• _PROBLEM STATEMENT_:
Sort through the listing below and keep each line with the word "total". Copy those.

• _WORKING DATA_:
Task: estimate the HSE06@PBE result for monoclinic HfSnO4 (space group P21/m).
Answer: calculated smallest valence-to-conduction band gap at the same k-point 3.976 eV

Q: What does DFT (LDA) give for TaNbC2 (space group P-6m2) (+1% uniaxial strain along [11-20])?
A: The electronic density of states near the Fermi level (within about 0.2 eV) is 0.450 states/eV per atom and the average Fermi velocity is 5.898 10⁵ m/s.

Q: What does SevenNet-0 (machine-learned potential) give for orthorhombic Hf2CoNi3Si4 (space group C222) ((001) in-plane biaxial strain of -0.75%)?
A: The V/N is 13.5 Å^3/atom.

Q: What does DFT-PBEsol give for rhombohedral Pb2SSe (space group R-3m) (+1.5% shear deformation between [1-100] and [0001])?
A: The calculated smallest valence-to-conduction band gap at the same k-point is 0.365 eV.
Measurements on unstrained PbS0.5Se0.5 (alloy, Fm-3m) find a band gap of 0.33 eV (300 K).

Q: What does PET-OMat-S (machine-learned potential) give for cubic In4Se3S (space group Pm-3m) (uniaxial [111] strain of +3%, laterally clamped) (remark: without LO-TO splitting)?
A: The ω_max(Γ) is 120 cm^-1.

Q: What does DFT-PBE give for monoclinic WMoGe2Si2 (space group Cm)?
A: The formation enthalpy is -0.20 eV atom⁻¹.

Q: What does DFT-r2SCAN give for tetragonal RuRhAl2 (space group P4/mmm) (external pressure of 12 GPa)?
A: The electronic density of states near the Fermi level (within about 0.2 eV) is 0.334 states/eV per atom and the average Fermi velocity is 6.530 10⁵ m/s.

Q: What does DFT-PBE give for tetragonal WN (space group I4/mmm) ((001) in-plane biaxial strain of +2.4%)?
A: The lattice constant a is 2.902 Å, the lattice constant c is 11.85 Å, the density is 13.18 g/cm^3, the mean nearest-neighbour distance is 2.122 Å, the minimum first-shell distance around W is 2.122 Å and the longest W–neighbour distance in the first coordination sphere is 2.122 Å.
In experiments on unstrained WN (phase not stated), the density is 15940 kg/m³, or 15.94 g/cm³.

Q: What does rev-vdW-DF2 give for hexagonal MoPtSe4 (space group P-6m2) (remark: doubtful: it includes the strain energy of another functional's geometry)?
A: The formation enthalpy is -0.24 eV atom⁻¹.

Task: estimate the DFT-PBE result for rutile TiO2 (space group P42/mnm) (at 5 GPa).
Answer: V/N 10.4 Å^3/atom
When TiO2 (P42/mnm) at ambient pressure is measured, the volume is 10.41 Å³/atom (diffraction).

Task: estimate the DFT-r2SCAN result for L12-ordered Fe3Pt ((001) in-plane biaxial strain of +1.2%).
Answer: total magnetic moment per atom 2.29 Bohr magnetons per atom
Measurements on unstrained Fe0.75Pt0.25 (Pm-3m) find a saturation moment per atom of 2.15 μB.

Task: estimate the DFT-PBEsol result for rhombohedral In2GaAlO6 (space group R3).
Answer: lattice constant a 5.209 Å, lattice constant c 13.59 Å, density 6.587 g/cm^3, mean nearest-neighbour distance 1.958 Å, minimum first-shell distance around Al 1.893 Å and longest Al–neighbour distance in the first coordination sphere 1.994 Å

Q: What does DFT-PBEsol give for tetragonal Sr3Zr3In2N2 (space group P-4m2) ((001) in-plane biaxial strain of -1.2%)?
A: The electronic density of states near the Fermi level (within about 0.2 eV) is 0.543 states/eV per atom, the total energy per atom referenced to zero strain is 3.416 meV/atom and the average of the two in-plane principal stresses (tension taken as positive) is -2.076 GPa.

Task: estimate the LAK result for MgZn2Te3 (space group Imm2) (remark: doubtful: it includes the strain energy of another functional's geometry).
Answer: formation enthalpy -0.70 eV atom⁻¹

Q: What does DFT-PBEsol give for a 2D sheet of ZrSnSe3Te (isotropic in-plane strain of +3%)?
A: The mean nearest-neighbour distance is 2.709 Å, the distance between the outermost atomic planes is 3.403 Å, the minimum first-shell distance around Sn is 2.745 Å and the longest Sn–neighbour distance in the first coordination sphere is 3.061 Å.

Task: estimate the DFT-PBE result for rhombohedral MgSnO2 (space group R-3m).
Answer: formation enthalpy -1.48 eV atom⁻¹

Task: estimate the PW91 result for trigonal GeSi2 (space group P3m1) (uniaxial strain ε = +1% along [0001]).
Answer: directional harmonic mean hole mass ⟨1/mh*⟩⁻¹ 0.159 m₀, total energy per atom referenced to zero strain 1.069 meV/atom and uniaxial tensile stress (negative in compression) 1.606 GPa

Task: estimate the r2SCAN+SOC result for La2ScInO6 (space group P21/c).
Answer: calculated Eg 4.86 eV

Task: estimate the DFT-PBEsol result for tetragonal AgAuRe2O8 (space group I-4).
Answer: formation enthalpy -1.12 eV atom⁻¹

Q: What does WC give for tetragonal ScInN2 (space group P4/mmm) (remark: doubtful)?
A: The directional harmonic mean hole mass ⟨1/mh*⟩⁻¹ is 0.505 m₀.

Q: What does DFT-PBE give for orthorhombic Ge3Si3N8 (space group Imm2) (uniaxial strain ε = -3% along [100]) (remark: doubtful)?
A: The total energy per atom referenced to zero strain is 13.04 meV/atom.

Q: What does DFT-r2SCAN give for cubic NaBaHfBiO6 (space group F-43m)?
A: The V/N is 14.2 Å^3/atom.

Q: What does PBE+D3(BJ) give for trigonal PbZnI4 (space group P3m1) ((0001) in-plane biaxial strain of +2.4%)?
A: The electron effective mass m* is 0.51 m₀.

Q: What does DFT (LDA) give for trigonal PtReSe4 (space group P3m1)?
A: The total magnetic moment per atom is 0.15 Bohr magnetons per atom.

• _YOUR SOLUTION_:
Answer: total magnetic moment per atom 2.29 Bohr magnetons per atom
A: The electronic density of states near the Fermi level (within about 0.2 eV) is 0.543 states/eV per atom, the total energy per atom referenced to zero strain is 3.416 meV/atom and the average of the two in-plane principal stresses (tension taken as positive) is -2.076 GPa.
Answer: directional harmonic mean hole mass ⟨1/mh*⟩⁻¹ 0.159 m₀, total energy per atom referenced to zero strain 1.069 meV/atom and uniaxial tensile stress (negative in compression) 1.606 GPa
A: The total energy per atom referenced to zero strain is 13.04 meV/atom.
A: The total magnetic moment per atom is 0.15 Bohr magnetons per atom.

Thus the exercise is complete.